My sons father has always been rude to me since we have split, and i knew that he woudl say some off color things to my son every now and then, but it hit home when he told me that i "live like a pig" and that i am "lazy and incapable of keeping a job" in front of my son. I recently pick my son up from school and his teacher and i were talking, when my son interupted and told us that i "live like a pig". i asked him where he heard it and he told me his dad says it. his teacher told him it was rude to interupt and connor proceded to the office when i learned that this is not the only time my son talks about me, or his dad. i would never dream of saying these kinds of things to my son about his own dad. my question is, did i do the right thing? and what could happen in this case?

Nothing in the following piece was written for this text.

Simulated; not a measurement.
{"formula": "Sr3Fe3SbSi2O14", "space_group": "P321", "property": "surface energy and band edges", "of": {"face": "(1 0 -1 0)", "termination": "O, with Sr at 0.67 Å beneath it as cut"}, "method": {"name": "r²SCAN+U (U = 2.5 eV on Fe) on a slab", "program": "dft"}, "notes": ["The cut isn't flat, but goes round some atoms.", "The cut breaks 13.9 Sr–O (2.56 to 2.95 Å) and 4.6 Fe–O (1.90 Å) bonds per nm², for the two new faces together.", "With a U, the d or f electrons at a face may have several states, and no other was sought.", "The slab is bare and stoichiometric. A learned potential (PET-OMat) chose its cut and starting positions, from which r²SCAN+U relaxed it.", "The values leave out spin–orbit coupling.", "The remaining notes are on the crystal's structure and ground state.", "In our tests on oxides, the gap in r²SCAN with a U missed measured ones by 0.5 eV on average, and was about as often too wide as too narrow.", "r²SCAN+U can choose the wrong magnetic order, or give one to a crystal that really has none."], "caution": "Some of these results are doubtful; see the notes after them.", "structure": {"cell": {"a": 8.329, "c": 5.166}, "sites": [["Sr", "3e", 0.4324, 0, 0], ["Fe", "3f", 0.7515, 0, 0.5], ["Sb", "1a", 0, 0, 0], ["Si", "2d", "1/3", "2/3", 0.4628], ["O", "2d", "1/3", "2/3", 0.7726], ["O", "6g", 0.0888, 0.2201, 0.7731], ["O", "6g", 0.168, 0.6932, 0.3315]], "relaxed_in": "r²SCAN+U (U = 2.5 eV on Fe)", "starting_structure": "a calculated one from the Materials Cloud three-dimensional crystals database, as copied in the data set Massive Atomic Diversity", "slab": {"atoms": 46, "thickness_A": 14.4, "surface_cell": {"a": 5.17, "b": 8.33, "gamma": 90.0}}}, "values": {"surface_energy_J_per_m2": null, "ionisation_energy_eV": null, "electron_affinity_eV": null}, "ground_state": {"method": "r²SCAN+U", "program": "dft", "energy_above_hull_meV_per_atom": 0, "magnetic_order": "ferrimagnetic", "kind_of_order_is_decided_in_this_method": false}, "notes_on_the_results": {"notes": ["More than 3.5 Å below the face, neighbouring atoms move 0.5 Å against each other as the slab relaxes, so it may no longer be a piece of this crystal. So its figures are unreliable, and none is given as a value.", "The remaining notes are on the crystal's structure and ground state.", "The magnetic order is undecided, since most of the net moment is that of Fe spins, alone or in chains or layers, on which the other spins' couplings largely cancel, and no order was obtained that differs only in that these alternate.", "A non-collinear magnetic order, of which none was calculated, is likely to be lower."], "on_the_method": {"known_error": "None applies, since it gives no value."}}, "run_times": {"this_property": ["The learned potential PET-OMat, first guess at the structure, which DFT may not use (23 atoms): 8 s on 4 vCPUs (Intel Xeon).", "The learned potential PET-OMat, screening and relaxations of candidate slabs, 4 runs: from 96 s (at most 96 atoms, 1 face) to 5.9 min (at most 96 atoms, 9 faces) on 16 vCPUs (Intel Xeon), summing to 13 min.", "r²SCAN+U relaxation in a fixed cell, 5 runs (spin-polarised, cell with vacuum): from 2.3 min (46 atoms, 8 k-points, 7 steps) to 19 min (115 atoms, 9 k-points, 8 steps) on 16 vCPUs (AMD EPYC), summing to 48 min.", "r²SCAN+U relaxation in a fixed cell, 2 runs (115 atoms, 20 k-points, spin-polarised, cell with vacuum): 17 min (6 steps) and 19 min (5 steps) on 32 vCPUs (AMD EPYC).", "r²SCAN+U single point, 14 runs (spin-polarised): from 14 s (23 atoms, 54 k-points) to 9.7 min (115 atoms, 9 k-points, cell with vacuum) on 16 vCPUs (AMD EPYC), summing to 45 min.", "r²SCAN+U single point, 5 runs (115 atoms, 42 k-points, spin-polarised, cell with vacuum): 17 to 22 min each on 32 vCPUs, summing to 99 min.", "r²SCAN+U single point with band energies, 2 runs (115 atoms, 42 k-points, bands at 17 k-points, spin-polarised, cell with vacuum): 22 min each on 32 vCPUs (AMD EPYC).", "r²SCAN+U single point with band energies (23 atoms, 36 k-points, bands at 1 k-point, spin-polarised): 18 s on 16 vCPUs (AMD EPYC).", "HSE06 single point with band energies (23 atoms, 36 k-points, bands at 4 k-points, spin-polarised): 2.4 min on 16 vCPUs (AMD EPYC).", "HSE06 single point (69 atoms, 9 k-points, spin-polarised, cell with vacuum): 15 min on 16 vCPUs (AMD EPYC).", "Together these used 128 vCPU-hours.", "These runs were for 4 cuts of its faces together."]}}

it says in the agreement...that as a parent you are to, Encourage good feelings from the child about the other parent and his extended family. and also states... refrain from fighting, arguring, or degrading the other parent in the presence of the child or where they might overhear you.... if that helps anything.... wouldi need to give proof? and if he says he doesnt do that, do i explain what happened and how it happened? Save
Contempt of court applies only to the violation of a court's orders. Unless the court ordered you two to not say anything bad about each other, you will not prevail on a contempt motion. If it did you may. Good luck!
You should get your child into counseling to deal with this alienating behavior by his father. If it becomes too extreme, it may be a basis for modification of placement if it is causing emotional harm to your child.